(i) Start with \(\frac{\tan^2 \theta - 1}{\tan^2 \theta + 1} = \frac{\frac{\sin^2 \theta}{\cos^2 \theta} - 1}{\frac{\sin^2 \theta}{\cos^2 \theta} + 1}\).

Multiply numerator and denominator by \(\cos^2 \theta\):

\(\frac{\sin^2 \theta - \cos^2 \theta}{\sin^2 \theta + \cos^2 \theta}\).

Using \(\sin^2 \theta + \cos^2 \theta = 1\), this simplifies to \(\sin^2 \theta - \cos^2 \theta = \sin^2 \theta - (1 - \sin^2 \theta) = 2\sin^2 \theta - 1\).

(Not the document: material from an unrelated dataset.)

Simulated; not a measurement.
{"material": "amorphous Si₆₁Ti₁₈P₁₄Zr₇ oxide", "nominal_atomic_percent": {"O": 67.43, "P": 4.56, "Si": 19.87, "Ti": 5.86, "Zr": 2.28}, "how_its_cells_were_made": "The learned potential PET-MAD-S 1.6 cooled 6 melts of about 99 atoms (starting temperature 3600 to 4200 K) at 79 to 92 K/ps, with its pressure corrected to DFT's, to 45% of their starting temperature, and then to 300 K in a few ps. VASP, in r²SCAN+rVV10 without spin, then relaxed each glass's atoms and volume at 0 K. Springs kept the hot anions from pairing. So fast a quench leaves more disorder than a real glass has, and the composition may really crystallise or unmix.", "cell": "Number 2 of 6. One cell's values scatter about the glass's.", "atoms_in_the_cell": {"O": 66, "P": 4, "Si": 19, "Ti": 6, "Zr": 3}, "structure": {"method": "A learned potential's quench, last relaxed in r²SCAN+rVV10 by our DFT code.", "cubic_cell_side_angstrom": 11.08, "positions_angstrom": {"O": [[8.05, 10.28, 6.73], [9.87, 2.76, 4.89], [2.36, 4.63, 0.07], [3.18, 1.09, 3.97], [6.26, 8.16, 7.89], [5.39, 2.45, 8.73], [8.38, 4.08, 0.52], [0.58, 3.68, 9.28], [3.86, 7.53, 5.29], [8.69, 7.15, 3.03], [7.77, 2.27, 2.2], [4.6, 3.16, 0.3], [1.46, 5.46, 7.46], [0.68, 2.97, 6.73], [6.47, 4.61, 2.19], [10.82, 4.45, 0.49], [10.85, 2.01, 2.55], [9.78, 10.54, 8.82], [6.96, 7.06, 1.07], [1.34, 8.15, 4.1], [7.73, 6.11, 7.84], [10.25, 6.68, 7.39], [6.3, 1.03, 3.91], [1.22, 2.32, 0.39], [5.55, 9.51, 11.06], [0.7, 6.6, 9.66], [4.28, 4.78, 4.64], [3.43, 9.79, 3.06], [1.27, 8.22, 7.66], [5.5, 5.91, 6.83], [10.9, 5.99, 3.91], [9.41, 6.37, 0.62], [4.25, 0.91, 1.73], [2.05, 10.94, 8.25], [9.11, 8.86, 0.97], [5.25, 9.99, 5.42], [0.32, 9.15, 10.62], [8.89, 4.53, 3.09], [7.18, 10.73, 1.88], [3.26, 1.63, 6.31], [6.11, 1.03, 11.05], [2.99, 7.94, 10.88], [2.52, 9.85, 6.03], [6.72, 7.75, 5.33], [2.36, 5.88, 3.45], [9.66, 1.38, 7.07], [9.4, 4.09, 7.12], [8.73, 5.87, 5.39], [6.38, 2.06, 6.4], [2.83, 3.24, 8.27], [0.46, 0.85, 4.77], [3.53, 0.96, 10.36], [4.61, 5.78, 0.85], [7.92, 10.36, 10.42], [2.06, 3.6, 4.42], [5.42, 6.76, 3.18], [5.24, 0.31, 7.61], [3.7, 8.92, 8.33], [3.44, 3.94, 2.41], [1.63, 0.26, 1.91], [0.85, 7.11, 1.69], [10.38, 0.45, 0.51], [5.62, 6.38, 9.32], [7.55, 1.11, 8.45], [8.96, 0.53, 3.71], [9.35, 5.07, 9.53]], "P": [[9.47, 5.01, 10.97], [6.21, 1.56, 7.85], [3.07, 4.56, 3.78], [6.27, 6.58, 7.95]], "Si": [[2.33, 9.47, 7.64], [9.28, 5.89, 3.88], [4.63, 1.54, 0.29], [7.55, 0.83, 2.92], [3.09, 0.21, 2.57], [1.01, 6.82, 3.24], [10.25, 1.48, 3.96], [8.52, 7.48, 1.44], [3.76, 4.4, 0.84], [0.46, 1.22, 1.3], [5.9, 6.09, 1.81], [1.01, 3.78, 10.83], [7.88, 3.84, 2.05], [10.1, 2.79, 6.49], [9.06, 5.67, 6.98], [8.81, 0.2, 7.79], [1.43, 3.9, 7.93], [0.65, 6.77, 8.05], [6.7, 10.63, 0.31]], "Ti": [[1.19, 7.7, 11.04], [9.75, 10.09, 10.68], [2.9, 8.9, 4.58], [5.27, 6.55, 4.99], [6.61, 9.19, 6.32], [1.93, 1.88, 5.15]], "Zr": [[3.41, 1.34, 8.46], [4.63, 8.21, 9.91], [5.01, 0.85, 5.35]]}}, "density": {"method": "The volume that VASP's r²SCAN+rVV10 gave after the learned potential's quench.", "known_error": "It was 4% from the measured density (root mean square) in 45 oxide glasses and dense films.", "g_per_cm3": 2.78}, "thermal_conductivity": {"method": "Calculated by the harmonic theory of Allen and Feldman, in r²SCAN+rVV10 without spin, by our plane-wave PAW DFT code. That relaxed the cell's atoms again at its volume, to 0.003 eV/Å, and found its force constants by perturbation theory, at 500 eV and Γ. They were interpolated to 4×4×4 wavevectors, with the long-ranged forces of the Born charges. A mode's diffusivity sums its couplings to the others by the heat flux, and we gave that sum's delta function a Gaussian's standard deviation of 1.5 meV, which is four spacings of the lower half of the modes. The modes have Bose–Einstein statistics, and the structure is frozen at every temperature. Anharmonicity, the long free paths of sound waves, any electrons' heat and a film's interfaces are left out.", "known_error": "It usually reads low, and it failed its check on films. For about 55 bulk oxide glasses at room temperature, it gave a median 0.8 of the measured value, and 0.65 to 1.1 for eight in ten. About a quarter of those were measured as diffusivities, which we multiplied by our own heat capacities. For 19 oxide and nitride films the median was 0.8 too, but that range was 0.5 to 1.6, and it predicted the changes between one laboratory's films no better than assuming none. In–Zn and In–Ga–Zn oxides read 0.45 to 0.75, and no oxide of Hf or Zr could be checked. Other temperatures are nearly unchecked, and the cold values can be much lower still, as Si₃N₄'s was at 100 K.", "at_300_k_w_per_m_k": 0.829, "along_x_y_and_z_at_300_k_w_per_m_k": [0.906, 0.768, 0.812], "by_temperature_w_per_m_k": {"100 K": 0.449, "150 K": 0.601, "200 K": 0.702, "250 K": 0.774, "300 K": 0.829, "400 K": 0.905, "500 K": 0.953, "600 K": 0.986}}, "dielectric_response": {"method": "Perturbation theory in r²SCAN+rVV10 by our DFT code, on a shifted 2×2×2 mesh, with the ions' part from the harmonic modes at Γ. One soft mode can dominate that part in a cell.", "known_error": "These weren't themselves checked against measurements. In 356 oxide cells both constants were a median 2% above those of a method in VASP, whose static constant erred by about 25% against measured oxides. That one was 1.6 to 1.8 times too high for five of nine films with much La or Zr, and only 0.4 to 0.6 of the four highest measured constants, those of Nb₂O₅, SrTa₂O₆, LaLuO₃ and a bismuth borate.", "electronic_dielectric_constant": 2.74, "static_dielectric_constant": 6.25, "mean_born_charges_e": {"O": -1.83, "P": 3.58, "Si": 3.58, "Ti": 4.18, "Zr": 4.38}}, "run_times": ["r²SCAN+rVV10 relaxation, perturbation theory with a field and Allen–Feldman sums in our DFT code (98 atoms): 415 s on 16 vCPUs (AMD EPYC)."]}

Thus, \(a = 2\) and \(b = -1\).

(ii) Solve \(2\sin^2 \theta - 1 = \frac{1}{4}\).

\(2\sin^2 \theta = \frac{1}{4} + 1 = \frac{5}{4}\).

\(\sin^2 \theta = \frac{5}{8}\).

\(\sin \theta = \pm \sqrt{\frac{5}{8}} \approx \pm 0.7906\).

Since \(-90^\circ \leq \theta \leq 0^\circ\), \(\theta = -52.2^\circ\).